Gucci Bloom was created alongside Alberto Morillas, the septuagenarian perfumer responsible for some of the most memorable fragrances of the last five decades: Calvin Klein’s CK One, Giorgio Armani’s Aqua di Giò and Marc Jacobs’ Daisy are just some, as well as Mizensir, a personal collection of fragrances stocked worldwide. Born in Seville, Spain before moving to Switzerland age ten, his own first memories of fragrance were born from his father’s hair tonic, and a bottle of Femme by Rochas, owned by his mother. By 18, he was delighted to discover that people made perfume for a living; by 20, his own journey as a perfumer had begun.

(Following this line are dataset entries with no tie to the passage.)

Surrogate-model predictions for known or invented materials.

1. Mg6Ni2Sn (Immm): ML-r2SCAN shear modulus G 27.5 GPa
2. Fe3HfO2 (C2/c): ML-PBEsol shear modulus G 67 GPa
3. Eu4MgTi3O12 (P-1): ML-r2SCAN shear modulus G 90 GPa
4. SrLi2Mg2C6 (Pm): ML-r2SCAN shear modulus G 51 GPa
5. Cu4In5Te (R-3m): ML-r²SCAN+rVV10 shear modulus G 25.7 GPa
6. CaCuF5 (P21/c): ML-r²SCAN+D4 shear modulus G 24.9 GPa
7. BaZnSb2 (I4/mmm): ML-r²SCAN+rVV10 shear modulus G 26.2 GPa
8. CuGe2N3 (Cmc21): ML-r²SCAN+rVV10 shear modulus G 84 GPa
9. MgNiSn2 (Cmcm): ML-r2SCAN shear modulus G 24.6 GPa
10. ScW4Mo5 (P4/mmm): ML-r2SCAN shear modulus G 113 GPa
11. Zn2GaFe12 (Fmmm): ML-r2SCAN shear modulus G 59 GPa
12. ordered SrTe0.2Se0.8 (Immm): ML-r²SCAN+rVV10 shear modulus G 28.9 GPa
13. Y3RuI3 (P21/m): ML-r²SCAN+rVV10 shear modulus G 18.4 GPa
14. Ca2Sc3Ti2Ga4Ir2 (Cm): ML-r2SCAN shear modulus G 42.3 GPa
15. TiAl6Fe15Co2Ir12 (Imm2): ML-r2SCAN shear modulus G 105 GPa
16. Pt6Bi2P (R-3m): ML-r2SCAN shear modulus G 29.7 GPa
17. NbVGa6 (P4/mmm): ML-r2SCAN shear modulus G 97 GPa
18. Hf2Ta5GeB4 (P-6): ML-r²SCAN+rVV10 shear modulus G 166 GPa
19. Hf2VO2 (I4/mmm): ML-r2SCAN shear modulus G 119 GPa
20. Ti3Pd8Pt2Sn3 (Pm-3m): ML-r2SCAN shear modulus G 35.0 GPa
21. Zr4GaSi7 (Pmm2): ML-r2SCAN shear modulus G 98 GPa
22. Mn2NiCuSb2 (F-43m): ML-r2SCAN shear modulus G 52 GPa
23. LaCuSb (P63/mmc): ML-r2SCAN shear modulus G 46.0 GPa
24. Sc2Cd30GaAg3 (Cmc21): ML-r2SCAN shear modulus G 21.9 GPa
25. CuWC2 (P63/mmc): ML-r2SCAN shear modulus G 103 GPa
26. Au4Ga3Sn3 (P3m1): ML-r2SCAN shear modulus G 16.7 GPa
27. Rb3Pt8S6 (C2/m): ML-r2SCAN shear modulus G 22.5 GPa
28. V2CoPd (Amm2): ML-r2SCAN shear modulus G 73 GPa
29. Pd2NiRuAl (Cmme): ML-r2SCAN shear modulus G 75 GPa
30. Mg5Sc6O14 (C2/m): ML-r2SCAN shear modulus G 92 GPa
31. LiCs3GaSb2Se2 (P2/m): ML-r2SCAN shear modulus G 9.1 GPa
32. CaPd3Cu2 (P6/mmm): ML-r2SCAN shear modulus G 50 GPa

The latest chapter of the Gucci Bloom story is Nettare di Fiori, first revealed to a select gathering this July in the city of Florence, in the company of Morillas himself. “This one is more mysterious, but still easy to wear, and modern,” he said at the time, in a flower-filled upstairs salon at the city’s Gucci Garden, which celebrates the house’s history and ephemera. “Alessandro asked me to create this feeling of when you open the window and smell flowers coming from the garden… It’s about the power of nature.” Defined as a floral chypre – the name for a group of scents with mossy undertones, enlivened with a generous floral bouquet – Nettare di Fiori adds top notes of ginger and rose, alongside the earthy scents of musk, patchouli and peachy osmanthus, to sensual effect. (“They have an almost narcotic dimension,” he says of the trio.)

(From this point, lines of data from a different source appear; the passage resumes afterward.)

Estimates, from a fitted model

For each compound: ML-estimated Debye θ [K]; ML-estimated formation enthalpy [eV/atom]; ML-estimated bulk modulus [GPa]
Ti1.95Hf0.05S20.2 is 206, -0.44, 11.9
LaBiSeS2 is 206, -1.39, 53
Sr0.77Ca0.23PPd3 is 234, -0.84, 110
Re7Au3 is 342, 0.11, 282
orthorhombic ZnCuP0.65As0.35 (space group Pnma, orthorhombic) is 298, -0.24, 88
B4Rh4Ba is 432, -0.50, 183
Ge0.47As0.53 is 252, -0.08, 35.7
CePt3 is 225, -0.94, 171
GdPd2B2 is 287, -0.62, 149
Pr2AsPt3 is 236, -1.12, 128
CdNi3O is 298, -0.49, 160
Sm5Zr3FeO15 is 459, -3.57, 163
Sr2TiInO6 is 485, -3.00, 149
tetragonal Sr2FeC2O7 (space group P-421m, tetragonal) is 402, -2.33, 80
Sc2S2Pb (space group P4/mbm) is 257, -1.66, 60
Zr2Cu2Sn is 331, -0.46, 118
BaPd2Sb2 is 221, -0.84, 66
LaAl1.32Ni3.68 is 362, -0.50, 119
Nb7Cu3N8 is 503, -0.92, 241
rhombohedral B6Co12La0.4Ho0.6 (space group R-3m, rhombohedral) is 524, -0.32, 216
PrBiS3 is 239, -1.35, 61
MnSbSe is 220, -0.47, 39.4
NbSb is 341, -0.38, 132
ErCo4Ca is 286, -0.17, 104
Ca0.27Sr0.73Pd3P is 233, -0.84, 111
Yb5GaAs3 is 230, -1.21, 63
cubic HfZrNbAlV (space group Im-3m, cubic) is 263, -0.25, 118
Nd2I3Si5 is 229, -0.78, 36.6
In2Sr2S5 is 241, -1.50, 51
Na2AgB3As4 is 244, -0.14, 35.0
Ag13Y is 222, -0.07, 98
Ca4Ga3Si2Ag3Se14 is 218, -1.05, 46.5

“Nettare di Fiori associates nature with an interior, like a limbo between a dream and reality,” Morillas continues. “You can see that in the way [Michele] lives because when you step into his studio it looks as though it’s overgrown with plants, with lots of flowers and the smell of incense and wood. He really mixes those sensations, as though if you closed your eyes you would see swirls of fragrant smoke.” The wearer, he imagines, is a “connoisseur”, a person who is “self-assertive, feels comfortable and wants more from a perfume”.

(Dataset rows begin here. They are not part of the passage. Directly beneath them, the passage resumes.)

Estimates, from a fitted model

yeah KCl0.56Br0.44 has an ML-estimated heat conductivity of 0.066 W/(cm K)
yeah RbGdF4 has an ML-estimated enthalpy of formation ΔH_f of -3.99 eV/atom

compound, theory, interface dipole [eV]
Pm-3m Mg3NF3(100) on P-4m2 CdBeTe2(100) [zincblende (110)], ML-r²SCAN+rVV10, -1.54
InI(010)/AlAs(110) junction, ML-r²SCAN+rVV10, -0.98
K2O(110)/Mg3Sb2(0001) junction, ML-r²SCAN+rVV10, -2.51
"Os(0001)/Ar(111) junction, lattice match 4", ML-r²SCAN+rVV10, 0.52
PbSe(100)/Ag2BaS2(10-11) junction, ML-r²SCAN+rVV10, 0.32
TiW(110) [bcc (110)]/LiAlGe(110) junction, ML-r²SCAN+rVV10, 0.93
MgAl2O4(100)/CaH2(001) junction, ML-r²SCAN+rVV10, 2.14
LaMg3(110)/SnO(001) junction, ML-r²SCAN+rVV10, -0.19
HoTl(100)/Cu2CdGeTe4(110) junction, ML-r²SCAN+rVV10, -1.41
NbTe2(10-1)/CaSO4(010) junction, ML-r²SCAN+rVV10, 0.03
Al(100)/BaO(100) junction, ML-r²SCAN+rVV10, 3.04
PbBi2S4(100)/Ca2Pt3O8(0001) junction, ML-r²SCAN+rVV10, 1.37
"F-43m BAs(110) on P21/c TaON(100), fit 2", ML-r²SCAN+rVV10, 0.07
FeGa3(111)/CuBS2(101) junction, ML-r²SCAN+rVV10, -0.15
RuSi(100)/BaSnO3(100) junction, ML-r²SCAN+rVV10, 0.56
YGa2(10-11)/Sr3P2O8(0001) junction, ML-r²SCAN+rVV10, 2.50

# Properties predicted by machine learning for known or invented materials (not simulated directly)

With ML-r²SCAN+rVV10, we obtain for single-layer SnSe₂ in contact with Nb(110) an unrelaxed W_sep of 6.9 J/m2.

With ML-r²SCAN+rVV10, we obtain for monolayer ZrS2 on NbC(100) an unrelaxed W_sep of 1.1 J/m2.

At the ML-HSE06 with spin–orbit coupling level, In0.8125Ga0.1875As/Si0.875Sn0.125 on InP(001) shows a predicted Eg(second layer) of 0.42 eV. At the ML-HSE06 with spin–orbit coupling level, an Al0.75Ga0.25As0.3125Sb0.6875/InAs1−xSbx (x = 0.125) heterostructure, strained to InAs (110) shows a predicted Eg(second layer) of 0.14 eV. According to ML-HSE06 with spin–orbit coupling, a ZnS1−xTex (x = 0.9375)/MgTe heterostructure, strained to CdS (001) has a predicted Eg(second layer) of 2.0 eV. At the ML-HSE06 with spin–orbit coupling level, AlAs/Al0.25Ga0.75P on GaP(110) shows a predicted Eg(second layer) of 2.2 eV.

Working with Michele means making the same leaps of imagination as the designer. Reality is of little importance. “With the Bloom fragrances he wanted to create this magic garden, and he wanted it to have emotion,” Morillas says. “It’s the same for a movie – you know, to create this moment of magic.” Such has been the modus operandi of Michele’s Gucci, where the quotidian bears little appeal, preferring instead reverie and illusion. “I always say that I love things that are not clear, things that are in between,” he told AnOther’s editor-in-chief Susannah Frankel. “I love to be ignorant in a way, that there are a lot of things that I can’t really translate or know, that there are a lot of places that I haven’t been. I’m more like a medieval guy. I prefer to use my imagination than a car or a plane.”
In Morillas, Michele has found a welcome collaborator and shared parlance; their relationship was, by all accounts, immediate – and looks set to continue fruitfully. “I started with this passion at 20,” says Morillas. “I have the same passion at 70; I have the same energy. To meet Alessandro gives you new happiness, a new emotion, a new challenge – this, to, me is what is important.”
Gucci Bloom Nettare di Fiori is available now.